Q: Did you ask him (Hwang) to write this letter?

Bradley: No.

Regarding a March 21, 1989, phone call from Hwang to Bradley:

Q: What was discussed at the time?

Bradley: He said he had just been notified by the treasurer’s office that the city treasurer was withdrawing all deposits in banks, including a deposit which the city had with Far East National Bank.

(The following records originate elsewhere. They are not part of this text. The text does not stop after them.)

Computed values

We ran r2SCAN meta-GGA on cubic Ta3ScC4 (space group Pm-3m) and found that its volumetric mass density is 11.72 g cm⁻³, its cohesive energy is 8.08 eV per atom and its N(E_F) is 0.25 per eV per atom.
We ran DFT (PBE) on hexagonal Al3Pd2La (space group P6/mmm) and found that its volumetric mass density is 6.35 g cm⁻³, its formation energy ΔE_cp relative to the most competing phases is -45 meV per atom, its cohesive energy is 4.50 eV per atom and its N(E_F) is 0.47 per eV per atom.
We ran DFT (PBE) on rhombohedral Be15Cu2Sc2 (space group R-3m) and found that its volumetric mass density is 3.12 g cm⁻³, its formation energy ΔE_cp relative to the most competing phases is 6 meV per atom, its cohesive energy is 3.92 eV per atom and its N(E_F) is 0.38 per eV per atom.
When cubic Ni3FeP2 (space group Pn-3m) is calculated with r2SCAN meta-GGA, the volumetric mass density is 7.07 g cm⁻³, the formation energy ΔE_cp relative to the most competing phases is 6 meV per atom, the cohesive energy is 4.70 eV per atom and the N(E_F) is 0.54 per eV per atom.
When tetragonal VMn2F6 (space group P42/mnm) is calculated with DFT (PBE), the volumetric mass density is 3.83 g cm⁻³ and the cohesive energy is 4.61 eV per atom.
When tetragonal PdRhMn (space group I4mm) is calculated with r2SCAN meta-GGA, the volumetric mass density is 10.32 g cm⁻³, the formation energy ΔE_cp relative to the most competing phases is 90 meV per atom, the cohesive energy is 4.54 eV per atom and the N(E_F) is 1.00 per eV per atom.
When tetragonal CuKF4 (space group I4/mcm) is calculated with r2SCAN meta-GGA, the volumetric mass density is 3.24 g cm⁻³, the formation energy ΔE_cp relative to the most competing phases is 23 meV per atom and the cohesive energy is 3.51 eV per atom.
When tetragonal Ni5Ti4Sb5 (space group I-4) is calculated with DFT (PBE), the volumetric mass density is 7.05 g cm⁻³, the formation energy ΔE_cp relative to the most competing phases is -101 meV per atom, the cohesive energy is 4.73 eV per atom and the N(E_F) is 0.42 per eV per atom.
We ran DFT (PBE) on ZrV2H4 (space group I41/a) and found that its volumetric mass density is 5.58 g cm⁻³, its formation energy ΔE_cp relative to the most competing phases is 18 meV per atom, its cohesive energy is 4.05 eV per atom and its N(E_F) is 0.55 per eV per atom.
When NaSrBi (space group P-62m) is calculated with r2SCAN+rVV10, the volumetric mass density is 5.36 g cm⁻³, the formation energy ΔE_cp relative to the most competing phases is -75 meV per atom and the cohesive energy is 2.79 eV per atom.
When Cs6FeMo2O10 (space group P-1) is calculated with r2SCAN+U, the volumetric mass density is 4.02 g cm⁻³ and the formation energy ΔE_cp relative to the most competing phases is 52 meV per atom.
We ran DFT (PBE) on hexagonal U5Ge3Si (space group P63/mcm) and found that its volumetric mass density is 12.94 g cm⁻³, its formation energy ΔE_cp relative to the most competing phases is 67 meV per atom, its cohesive energy is 5.44 eV per atom and its N(E_F) is 2.22 per eV per atom.
We ran r2SCAN+U+rVV10 on Sr2CrWO6 (space group I4/m) and found that its volumetric mass density is 6.69 g cm⁻³ and its formation energy ΔE_cp relative to the most competing phases is 72 meV per atom.
We ran r2SCAN+U on rhombohedral Ni2Cd3F12 (space group R3) and found that its volumetric mass density is 5.00 g cm⁻³ and its formation energy ΔE_cp relative to the most competing phases is 37 meV per atom.
When Mn5As2O12 (space group R-3) is calculated with r2SCAN meta-GGA, the volumetric mass density is 5.28 g cm⁻³, the formation energy ΔE_cp relative to the most competing phases is 40 meV per atom and the cohesive energy is 4.74 eV per atom.
Measurements on K2S (Fm-3m) find a cohesive energy of 2.89 eV per atom (heats of formation). Measurements on K2S (fluorite, Fm-3m) find a density of 1.81 g/cm³ (pycnometric). When K2S (space group P63/mmc) is calculated with r2SCAN meta-GGA, the volumetric mass density is 2.15 g cm⁻³, the formation energy ΔE_cp relative to the most competing phases is 61 meV per atom and the cohesive energy is 2.75 eV per atom.
We ran HSE06 hybrid DFT on tetragonal Eu2ON (space group P4/mmm) and found that its volumetric mass density is 8.59 g cm⁻³.
We ran r2SCAN meta-GGA on monoclinic Zn2BO4H (space group P21) and found that its volumetric mass density is 3.65 g cm⁻³, its formation energy ΔE_cp relative to the most competing phases is 9 meV per atom and its cohesive energy is 4.69 eV per atom.
When SrPbS2 (space group P4/mmm) is calculated with r2SCAN+rVV10, the volumetric mass density is 5.58 g cm⁻³, the formation energy ΔE_cp relative to the most competing phases is -3 meV per atom and the cohesive energy is 4.39 eV per atom.
In experiments on CuCr2O4 (I41/amd), the density is 5.4 g/cm³ (tetragonal spinel). When tetragonal spinel copper chromite is calculated with r2SCAN+U, the volumetric mass density is 5.40 g cm⁻³ and the formation energy ΔE_cp relative to the most competing phases is 15 meV per atom.
Measurements on Pd2Si (Fe2P type, P-62m) find a density of 9.589 g/cm³ (X-ray density). We ran r2SCAN meta-GGA on Pd2Si (space group Pnma) and found that its volumetric mass density is 9.39 g cm⁻³, its formation energy ΔE_cp relative to the most competing phases is -101 meV per atom, its cohesive energy is 4.97 eV per atom and its N(E_F) is 0.19 per eV per atom.
When orthorhombic Co3Li5O8 (space group F222) is calculated with r2SCAN+U, the volumetric mass density is 4.47 g cm⁻³ and the formation energy ΔE_cp relative to the most competing phases is 38 meV per atom.
We ran r2SCAN meta-GGA on hexagonal PtGdGe (space group P-6m2) and found that its volumetric mass density is 11.60 g cm⁻³, its formation energy ΔE_cp relative to the most competing phases is 41 meV per atom, its cohesive energy is 5.67 eV per atom and its N(E_F) is 0.49 per eV per atom.
When monoclinic Zn(OH)2·3H2O (space group Cc) is calculated with r2SCAN+rVV10, the volumetric mass density is 2.53 g cm⁻³, the formation energy ΔE_cp relative to the most competing phases is 17 meV per atom and the cohesive energy is 3.61 eV per atom.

crystal, symmetry, system, functional, remark, result
bare W(110) facet, -, "reaction F* + BF2* → BF3 (ligand's removal by a reducing agent's fragment; following BF3 → BF2* + F*; the grafted B is bonded to two W of the surface), 1.13 nm² supercell", RPBE//r2SCAN+rVV10, not checked against measurements; a higher saddle may lie on the way, "max(Ej − Ei) over all states i and later states j of the reaction path, including the desorbed state 0.17 eV"
Pd (single atom) / pristine free-standing graphene, -, -, HSE06+rVV10 on r2SCAN+rVV10 geometries, not checked against measurements, through-sheet diffusion barrier from where the atom lands 11.33 eV
gas-phase dissociative ionization e⁻ + Nb(O)Me2 → Nb(O)Me⁺ + CH3 + 2 e⁻, -, -, ωB97M-V//ωB97X-D3(BJ), not checked against measurements, 0 K thermochemical threshold energy 10.24 eV
glassy InGaZnO₄, -, "Ga atom (bonded to 4 O; 3.71 Å from the defect) at an O vacancy holding two H (charge +2; as one H on metal and a hydroxyl; the missing O was bonded to 3 In and 1 Ga; nearest metals In at 2.1 Å, In at 2.2 Å, Ga at 2.3 Å, In at 2.4 Å and Ga at 3.4 Å)", r2SCAN, such values missed their lab check; a learned potential made the glass, ⁷¹Ga quadrupole coupling constant (C_Q) -18.9 MHz; electric-field-gradient (EFG) asymmetry η 0.41
"β-Si₃N₄(0001) with 6.0 OH and 6.0 NH per nm², in which Cl has replaced 6.0 OH per nm²", -, "reaction OH(surface) + HCl(g) → Cl(surface) + H2O(g), 1.50 nm² supercell", HSE06//r2SCAN+rVV10, not checked against measurements; the starting surface has a lower form, average reaction energy from zero to this coverage 0.27 eV; average reaction energy from 4.0 per nm² to this coverage 0.28 eV
the gas-phase ion-pair formation e⁻ + RuF3(NH2) → RuF3⁻ + NH2⁺ + e⁻, -, -, r2SCAN-D4//ωB97X-D3(BJ), not checked against measurements; a ground state's spin is unsure, 0 K thermochemical threshold energy 11.16 eV
an isolated pair of neutral Ar and Zr atoms, -, "lowest electronic state found, relative to the separate atoms", scalar-relativistic PBE0, not checked against measurements, interaction energy at a separation of 2 Å 2.954 eV; interaction energy at a separation of 2.2 Å 1.329 eV; interaction energy at a separation of 2.4 Å 0.549 eV; interaction energy at a separation of 2.6 Å 0.223 eV; interaction energy at a separation of 2.8 Å 0.093 eV; interaction energy at a separation of 3 Å 0.042 eV
monoclinic HfO2, P21/c, "Os on Hf's site, net spin 1 μB at charge -3 and 0 μB at charge -4, in a metastable form at charge -3", DD-r2SCAN, one charge is never the lowest (negative U); such values missed their lab check, vertical emission energy for recombination of a conduction band electron with the defect in charge state -3 0.77 eV; vertical electron photoionization energy of the defect in charge state -4 2.72 eV
the aqueous reaction HF + Si(OH)3(OHfF3) → Si(OH)4 + HfF4, -, "undissociated molecules at 1 mol/L in pure water, no explicit solvent", ωB97M-V/C-PCM//B3LYP-D4, checked against only a few measurements, Gibbs free energy change for the reaction at 25 °C -28.5 kJ/mol
zinc-blende Ge₀.₅Si₀.₅, -, "B dopant on a Ge site, single-mode RTA at T = 300 K, ordered approximant, net defect charge -1 e, 1×10²⁶ defects/m³, e-ph scattering omitted", PBEsol (partly with r2SCAN force constants) + T-matrix and Boltzmann transport, "the same calculation in r2SCAN missed its lab check on dopants that give free carriers; the real, disordered material conducts heat much less well", cut-off frequency below which phonon modes account for 50% of the lattice heat conduction 1.6 THz; phonon mean free path Λ corresponding to a normalized cumulative thermal conductivity of 50% 940 nm
scission of surface-bound CH₂NH₂ into surface-bound CH₂ and NH₂ on Mo(321), -, -, optB88-vdW//rev-vdW-DF2, the same calculation in rev-vdW-DF2 missed its lab check, activation barrier relative to the adsorbed reactant 0.68 eV
phase change Al₂(NiPr₂)₂H₄ (solid) → Al₂(NiPr₂)₂H₄ (gas), -, "C2/c phase, molecular solid, 2 formula units in each primitive cell", rev-vdW-DF2, "this method missed its lab check on differences between like compounds; probably too high, as the crystal has no thermal expansion or disorder; a very soft mode may overstate the entropy and pressure", entropy of sublimation at 298 K and 1 bar 218 J/(mol K)
OH-terminated wurtzite ZnO(0001) (5.6 bridging OH nm⁻²), -, "band of the O-H stretch of OH bonded to three Zn (6 modes per cell), 1.1 nm² surface cell", rev-vdW-DF2, not checked against measurements; the slab has an unscreened polarization field, "infrared intensity I⊥ (per cell, field perpendicular to the surface plane) 5.0 km/mol"
hydroxylated m-ZrO₂(1̄11) (4.5 bridging OH nm⁻²), -, "reaction O-H* + TiCl4 → O-TiCl3* + HCl (first ligand exchange), 1.33 nm² supercell", transition-state theory on HSE06-D3(BJ)//r2SCAN+rVV10, r2SCAN+rVV10 missed its lab check on barriers, log10 of the rate constant in s⁻¹ from the adsorbed state at 100 °C 2.1; log10 of the rate constant in s⁻¹ from the adsorbed state at 200 °C 4.3; log10 of the rate constant in s⁻¹ from the adsorbed state at 300 °C 5.7; log10 of the rate constant in s⁻¹ from the adsorbed state at 400 °C 6.7
gaseous ZnCl2(C2H4), -, name: dichloro(ethylene)zinc, ωB97M-V//ωB97X-D3(BJ), not checked against measurements; DFT may falsely share the charge between the ion's pieces, adiabatic IP (cation fragments into a weakly bound complex) 9.85 eV
gaseous WPhCl5, -, name: pentachloro(phenyl)tungsten, B2GP-PLYP-D3(BJ)//ωB97X-D3(BJ), not checked against measurements, vertical ionisation energy (VIE) 9.14 eV; adiabatic IE 8.73 eV; vertical electron affinity 3.48 eV; EA_ad 3.75 eV; anion VDE 3.84 eV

Q: They were withdrawing all deposits?

Bradley: All deposits in banks.

Q: Do you recall telling the mayor that you learned that the city was withdrawing money from all the banks?

Hwang: That I don’t know.

Q: You don’t recall?

Hwang: No. I don’t believe I would ever ask him that question because I wouldn’t know.

Q: Or raise the issue?

Hwang: No.

Regarding a March 22 phone conversation between Mayor Bradley and City Treasurer Leonard Rittenberg, after which the treasurer reinstated a $1-million city deposit and added another $1 million in city funds:

Q: Would you please give us the substance of your conversation with Mr. Rittenberg . . .

Bradley: I told him the reason I called . . . was that I had a call from Henry Hwang of Far East National Bank who said that the treasurer’s office . . . was withdrawing all deposits in banks, including Far East National Bank. . . . That to me would have indicated that we were in serious, desperate financial straits. And I could not believe that, so I needed to have it checked out. Q: What was your conversation with the mayor?

Rittenberg: It was barely brief. He told me that he had just talked to the chairman of Far East National Bank, and he wanted to know whether we had a relationship in time deposits with Far East National Bank. I told him we did and we will continue.